» **PROBLEM TO SOLVE**
From the line with "Answer: E_f -1.49 eV" through the line with "Q: What does PBEsol give for triclinic", repeat the entries verbatim, both end lines included, and add nothing.

» **Saved entries**
--------------------------------
Calculated properties

Task: estimate the PBE+SOC result for palladium at the iridium position (next to 8 Ir and 4 Li) in orthorhombic Ir3Li (#44) (16.7% Pd).
Answer: N(E) within ~0.4 eV of EF 0.723 states/eV per atom

Q: What does PBE+D3(BJ) give for rhombohedral Bi2Te3 (dibismuth tritelluride) (#166)?
A: The V/N is 33.4 A^3/atom.
In the lab, it shows a volume of 33.95 Å³/atom (diffraction).

Task: estimate the r2SCAN result for the neutral fluorine interstitial in trigonal tellurium (#152) (27-atom cell, from the pure elements) (remark: doubtful: it includes the strain energy of another functional's geometry).
Answer: E_f -1.49 eV

Q: What does PBEsol give for the (10-10) surface of Hf2TaC3 (P-3m1) (11.1 Å film)?
A: The E_vac − EF is 3.82 eV.

Task: estimate the PBE result for antimony at the germanium position in rhombohedral Mg2GeSiO6 (#146) (1 in 4).
Answer: lattice constant a 4.969 Å, unit cell dimension c 13.76 Å, ⟨dNN⟩ (dopant site, 6-fold coordination) 2.116 Å and relative change in volume per atom 2.698 %

Task: estimate the PBEsol result for a rhombohedral ZnCu(10-10) slab (#166) (5.3 Å film).
Answer: average distance from each atom to its closest neighbor 2.477 Å, distance between the top and bottom atomic planes of the slab 4.512 Å and smallest interatomic separation 2.437 Å

Q: What does PBEsol give for triclinic LaB2O4Br (#2)?
A: The hole effective mass (harmonic mean over directions) is 1.530 m0.

Q: What does optB88-vdW give for zirconium at the hafnium position in rock-salt hafnium(IV) carbide (#225) (1 in 16)?
A: The N(E) within ~0.4 eV of EF is 0.141 states/eV per atom.

Q: What does PBE give for IrNi2Au (Pmmm)?
A: The N(E) within ~0.2 eV of EF is 1.398 states/eV per atom, the average Fermi velocity is 2.200 10⁵ m/s, the spin polarization P close to the Fermi level is -8.06 % and the largest atomic spin magnetic moment is 0.428 μ_B.

Task: estimate the PBEsol result for monoclinic Al3Cu2 (#12).
Answer: lattice constant a 9.004 Å, b lattice parameter 2.801 Å, unit cell dimension c 6.332 Å, ρ 4.998 g/cm^3, average distance from each atom to its closest neighbor 2.555 Å and interaxial angle β in the conventional cell 120.0 deg

Task: estimate the r2SCAN result for a neutral vacancy on the hafnium sublattice (site 1 of 2) in monoclinic TiHf2N3 (#12) (36-atom cell).
Answer: N(E) within ~0.4 eV of EF 0.325 states/eV per atom

Q: What does PBE give for a δ′-dititanium nitride(001) slab (#141) (13.2 Å film) (remark: doubtful: it includes the strain energy of another functional's geometry)?
A: The surface energy γ is 1.89 J/m2.

Task: estimate the rev-vdW-DF2 result for a 2D slab of rhombohedral ordered InTe0.5Se0.5 (#160) (1 layer).
Answer: formation energy from the elements -0.33 eV per atom

Task: estimate the PET-OMAD-S (machine-learned potential) result for diamond (carbon).
Answer: V/N 5.6 A^3/atom
When it is measured, the volume is 5.67 Å³/atom (diffraction).

Task: estimate the PBEsol+D3 result for a neutral Li-on-In antisite in LiInO2 (P4/nmm) (under +1.5% of biaxial strain in the (001) plane (on the ordered crystal's own axes), 32-atom cell).
Answer: net spin magnetization integrated over the cell 2 μ_B and largest atomic spin magnetic moment 0.409 μ_B

Task: estimate the PBE result for germanium at the phosphorus position in rhombohedral Ga2NP (#160) (1 in 7).
Answer: N(E) within ~0.4 eV of EF 0.139 states/eV per atom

## monoclinic Zn$_2$Sn$_2$PSb$_3$ in No. 5, substitutional Cu impurity at the Zn site, substituted fraction x = 1/8
HSE06 hybrid DFT results
remark: doubtful: it includes the strain energy of another functional's geometry
energy of substitution: 0.83 eV

## cubic K$_2$SiF$_6$
BLYP results
cell volume per atom: 16.1 A^3/atom
experiment: volume 14.47 Å³/atom (diffraction)

## hexagonal Co$_2$Al$_5$ in No. 194, substitutional Sn impurity at the Al site (next to 10 Al and 3 Co), substituted fraction x = 1/20
HSE06 hybrid DFT results
density of electronic states g(E) within roughly 0.4 eV on either side of the Fermi level: 0.190 states/eV per atom

## rhombohedral Sc$_4$RhInGa$_2$(11$\bar{2}$0) in No. 166, slab thickness = 9.5 Å
DFT (PBEsol) results
surface energy: 1.20 J/m^2

## trigonal HfTi$_3$C$_2$ in No. 164
r2SCAN meta-GGA results
remark: doubtful: it includes the strain energy of another functional's geometry
formation energy from the elements: -0.74 eV/atom

## hexagonal TiCoSi in No. 189, substitutional Cu impurity at the Si site (next to 6 Co and 3 Ti), substituted fraction x = 1/9
r2SCAN meta-GGA results
density of electronic states g(E) within roughly 0.4 eV on either side of the Fermi level: 0.661 states/eV per atom

## Cu2TeBr6 in R-3, sheet, 2 layers
r2SCAN+D3(BJ) results
conduction-band effective mass: 0.44 mₑ

## monoclinic Ga$_2$AlB$_2$P$_5$ in No. 8, substitutional S impurity at the P site (site 5 of 5), 6.67% S substitution
r2SCAN meta-GGA results
a-axis lattice constant: 11.94 Å
lattice constant b: 3.651 Å
cell length c: 8.792 Å
average distance from the dopant site to its 3 nearest neighbors: 2.121 Å
change in cell volume per atom: 1.189 %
We ran DFT (r2SCAN) on YIr2Al5 in #71 and found that its mean atomic volume is 17.7 Å^3/atom. We ran r2SCAN+rVV10 shifted to the HSE06 gap on KPaSe2S in #123 and found that its long-wavelength refractive index is 2.76, its high-frequency dielectric constant ε_∞ is 7.64, its index of refraction n for 589 nm light is 2.92, its double refraction at long wavelengths is 0.131, its birefringence Δn at 589 nm is 0.033 and its direct-transition absorption onset at α = 1 × 10⁴ cm⁻¹ is 1.66 eV. We ran r2SCAN+U+rVV10 on KCoRhCl6 in #5 and found that its net magnetic moment μ is 0.33 μ_B/atom. We ran DFT (r2SCAN) on GdScGe in #139 and found that its B_0 is 75 GPa. When Ir6GaAl5 in #65 is calculated with DFT (r2SCAN), the optical reflectivity R at 450 nm is 41 %, the optical reflectivity R at 550 nm is 43 %, the optical reflectivity R at 633 nm is 47 % and the optical reflectivity R at 650 nm is 48 %. When ZnCoFe4O8 in #160 is calculated with r2SCAN+U, the effective DOS N_v (T = 300 K) is 1.1e+20 per cm³, the energy offset ΔE to the next same-spin valence band is 0.46 eV and the magnitude of the VBM offset between spin channels is 0.54 eV. We ran DFT (r2SCAN) on GdAl22O34 in P-1 and found that its elastic constant C24 is 19.5 GPa, its elastic constant C25 is -3.5 GPa, its elastic constant C26 is -4.6 GPa, its elastic constant C34 is 3.3 GPa, its elastic constant C35 is 9.6 GPa and its elastic constant C36 is -9.3 GPa. When Sr2Ru2Si2C in #12 is calculated with DFT (r2SCAN), the rigidity modulus is 46.0 GPa, the E is 113 GPa, the lateral contraction ratio ν is 0.23, the density is 5.31 g/cm^3, the bulk modulus B is 65.1 GPa and the A_U is 1.2.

Sb4S5 in P21, monoclinic by PET-OMAD-S+D3(BJ) (machine-learned potential) -> volume 24.2 Å³/atom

Simulation summary

When a P4mm BaTiO3(001) slab between two RuO2-terminated SrRuO3(001) electrodes held at the same potential (21 cation planes thick, ending in BaO, cubic perovskite SrRuO3 strained to fit the film, abrupt single-domain model, at the interface that the polarization points toward) is calculated with r²SCAN+rVV10 (remark: not checked against measurements), the number of contacts per unit area between film Ba and electrode Ru atoms is 25.4 per nm², the length of the shortest contact between barium in the film and ruthenium in the electrode is 3.41 Å, the ⟨d⟩ of Ba(film)–Ru(electrode) contacts is 3.41 Å, the number of contacts per unit area between film Ba and electrode Sr atoms is 6.4 per nm², the length of the shortest contact between barium in the film and strontium in the electrode is 3.93 Å and the ⟨d⟩ of Ba(film)–Sr(electrode) contacts is 3.93 Å.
--------------------------------
» **RESPONSE**
Answer: E_f -1.49 eV

Q: What does PBEsol give for the (10-10) surface of Hf2TaC3 (P-3m1) (11.1 Å film)?
A: The E_vac − EF is 3.82 eV.

Task: estimate the PBE result for antimony at the germanium position in rhombohedral Mg2GeSiO6 (#146) (1 in 4).
Answer: lattice constant a 4.969 Å, unit cell dimension c 13.76 Å, ⟨dNN⟩ (dopant site, 6-fold coordination) 2.116 Å and relative change in volume per atom 2.698 %

Task: estimate the PBEsol result for a rhombohedral ZnCu(10-10) slab (#166) (5.3 Å film).
Answer: average distance from each atom to its closest neighbor 2.477 Å, distance between the top and bottom atomic planes of the slab 4.512 Å and smallest interatomic separation 2.437 Å

Q: What does PBEsol give for triclinic LaB2O4Br (#2)?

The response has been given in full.